Broadband is coming—fast. Key applications and consumer demand will soon start driving broadband deployment, ensuring that DSL and cable modem subscriptions will hit 35 million by 2005.
In its recent report, “Broadband in the local loop ’00: Applications Driving North American Business,” research firm Forward Concepts argues that greatly enhanced services enabled by broadband, especially for home access and small office-home customers, will keep the DSL-cable horse race at a fast clip.
The enhanced services available will include, among other things: packet voice transmission, e-commerce, Video Conferencing, virtual private networks (VPN), as well as gaming. Increased demand will foster substantial revenue growth by 2005.
The report predicts that the installed base for broadband with cable garnering 60 percent of the consumer market and DSL dominating the SOHO and enterprise markets. For companies with less than 20 people, DSL penetration rates could be in the 40-percent to 50-percent range. Among the businesses with 20-100 people, it could reach 75 percent.
Although cable is currently ahead, DSL will start growing rapidly. Cable’s lead will shrink, but Forward Concepts expects that it will still have more subscribers in 2005, thanks to its strong base in the home market.
E-Marketer shares the view that demand will drive competition between DLS and cable. However, in a recent article, E-Marketer analyst Brian Gilman registers a caveat concerning cable-modem adoption rates.
In order for cable access to become a reality, cable infrastructure must be able to support two-way data traffic, both downstream from the access provider to the individual user and upstream form the individual user back to the provider. In addition to being two-way data enabled, cable systems must be able to support data flow at a speed of at least 550 MHz.

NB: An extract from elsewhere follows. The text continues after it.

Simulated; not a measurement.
{"formula": "C8H13I2NO", "space_group": "P2_1", "property": "Bader charges", "method": {"name": "r²SCAN+rVV10, with Bader's analysis of the density", "program": "our DFT code", "known_error": "In our tests on over 100 crystals, our DFT code's and VASP's mean charges of an element differed by 0.01 e in the median, and by about 0.3 e at most, in perchlorates, where our DFT code's match a calculation with all the electrons."}, "notes": ["Sites are numbered by element in the order of the structure's list, and are given only where an element's atoms differ by 0.05 e or more.", "A Bader charge is not an oxidation state: in a salt it's usually smaller, and in an alloy it also counts how the atoms share the space.", "Our own script averages the atoms' charges, and gives any maximum of the density on a bond between two like atoms of a non-metal or metalloid to those atoms.", "The values leave out spin–orbit coupling.", "The remaining notes are on the crystal's structure and ground state.", "In a crystal of molecules, the gap in r²SCAN+rVV10 was typically 35 to 45% narrower than by G₀W₀ in our tests.", "With spin–orbit coupling a gap in r²SCAN+rVV10 is usually too narrow, so it needn't be nearer the real one than the gap without."], "values": {"mean_charges_e": {"C": 0.15, "H": 0.12, "O": -1.2, "N": -1.07, "I": -0.26}, "charges_of_unlike_sites_e": {"C1": -0.03, "C2": 0.28, "C3": 1.01, "C4": 0.02, "C5": -0.33, "C6": 0.0, "C7": 0.26, "C8": 0.01, "H1": 0.07, "H2": 0.06, "H3": 0.46, "H4": 0.46, "H5": 0.06, "H6": 0.14, "H7": 0.02, "H8": 0.07, "H9": 0.05, "H10": 0.04, "H11": 0.07, "H12": 0.01, "H13": 0.05, "I1": -0.67, "I2": 0.16}, "mean_basin_volumes_Å3": {"C": 9.1, "H": 6.2, "O": 17.9, "N": 10.4, "I": 50.0}}, "structure": {"cell": {"a": 8.616, "b": 7.344, "c": 9.227, "beta": 96.38}, "sites": [["C", "2a", 0.0153, 0, 0.1941], ["C", "2a", 0.1449, 0.0124, 0.3183], ["C", "2a", 0.1436, 0.5024, 0.7517], ["C", "2a", 0.2854, 0.5116, 0.8552], ["C", "2a", 0.2896, 0.5112, 0.0001], ["C", "2a", 0.3102, 0.0147, 0.275], ["C", "2a", 0.3118, 0.7936, 0.4633], ["C", "2a", 0.4077, 0.9509, 0.414], ["H", "2a", 0.0251, 0.115, 0.1204], ["H", "2a", 0.0264, 0.8766, 0.1293], ["H", "2a", 0.0805, 0.7426, 0.3726], ["H", "2a", 0.0934, 0.8874, 0.5126], ["H", "2a", 0.1264, 0.1317, 0.3853], ["H", "2a", 0.1879, 0.5047, 0.06], ["H", "2a", 0.3205, 0.9193, 0.1853], ["H", "2a", 0.3276, 0.7666, 0.5799], ["H", "2a", 0.3309, 0.6682, 0.4046], ["H", "2a", 0.3411, 0.1502, 0.2389], ["H", "2a", 0.3925, 0.5172, 0.8038], ["H", "2a", 0.4151, 0.0592, 0.4959], ["H", "2a", 0.4737, 0.409, 0.6011], ["O", "2a", 0.1562, 0.4954, 0.6207], ["N", "2a", 0.1452, 0.8501, 0.4209], ["I", "2a", 0.0712, 0.9958, 0.7639], ["I", "2a", 0.4945, 0.0193, 0.872]], "relaxed_in": "r²SCAN+rVV10", "starting_structure": "a measured one from the Crystallography Open Database"}, "ground_state": {"method": "r²SCAN+rVV10", "program": "our DFT code", "energy_above_hull_meV_per_atom": 169, "magnetic_order": "none"}, "notes_on_the_results": {"notes": ["The basins leave out 3% of the cell, where the density is under 0.001 electrons per bohr³."]}, "run_times": {"this_property": ["Our DFT code, r²SCAN+rVV10 single point with Bader charges (50 atoms, 72 k-points): 38 s on 16 vCPUs (AMD EPYC)."]}}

Actual cable modem subscribers will represent a very small percentage of houses equipped for the service. By 2003 E-Marketer estimates 9.78 million cable-modem subscribers, a number close to Forward Concept’s. But in the context of the 73.2 million cable modem-ready homes (as estimated by Goldman Sachs), this will be only a 13.2-percent market share.
In most market, places Cable and DSL are cheaper for you when considering if you must add a 2nd phone for your computer or having two or more systems trying to use the Internet at the same time. Cable and DSL subscriptions include the provider service with the Fast Internet connection. With Windows 98 2nd edition networking two or more computers is now very easy using (MS Internet Connection Sharing) that is included on the CD.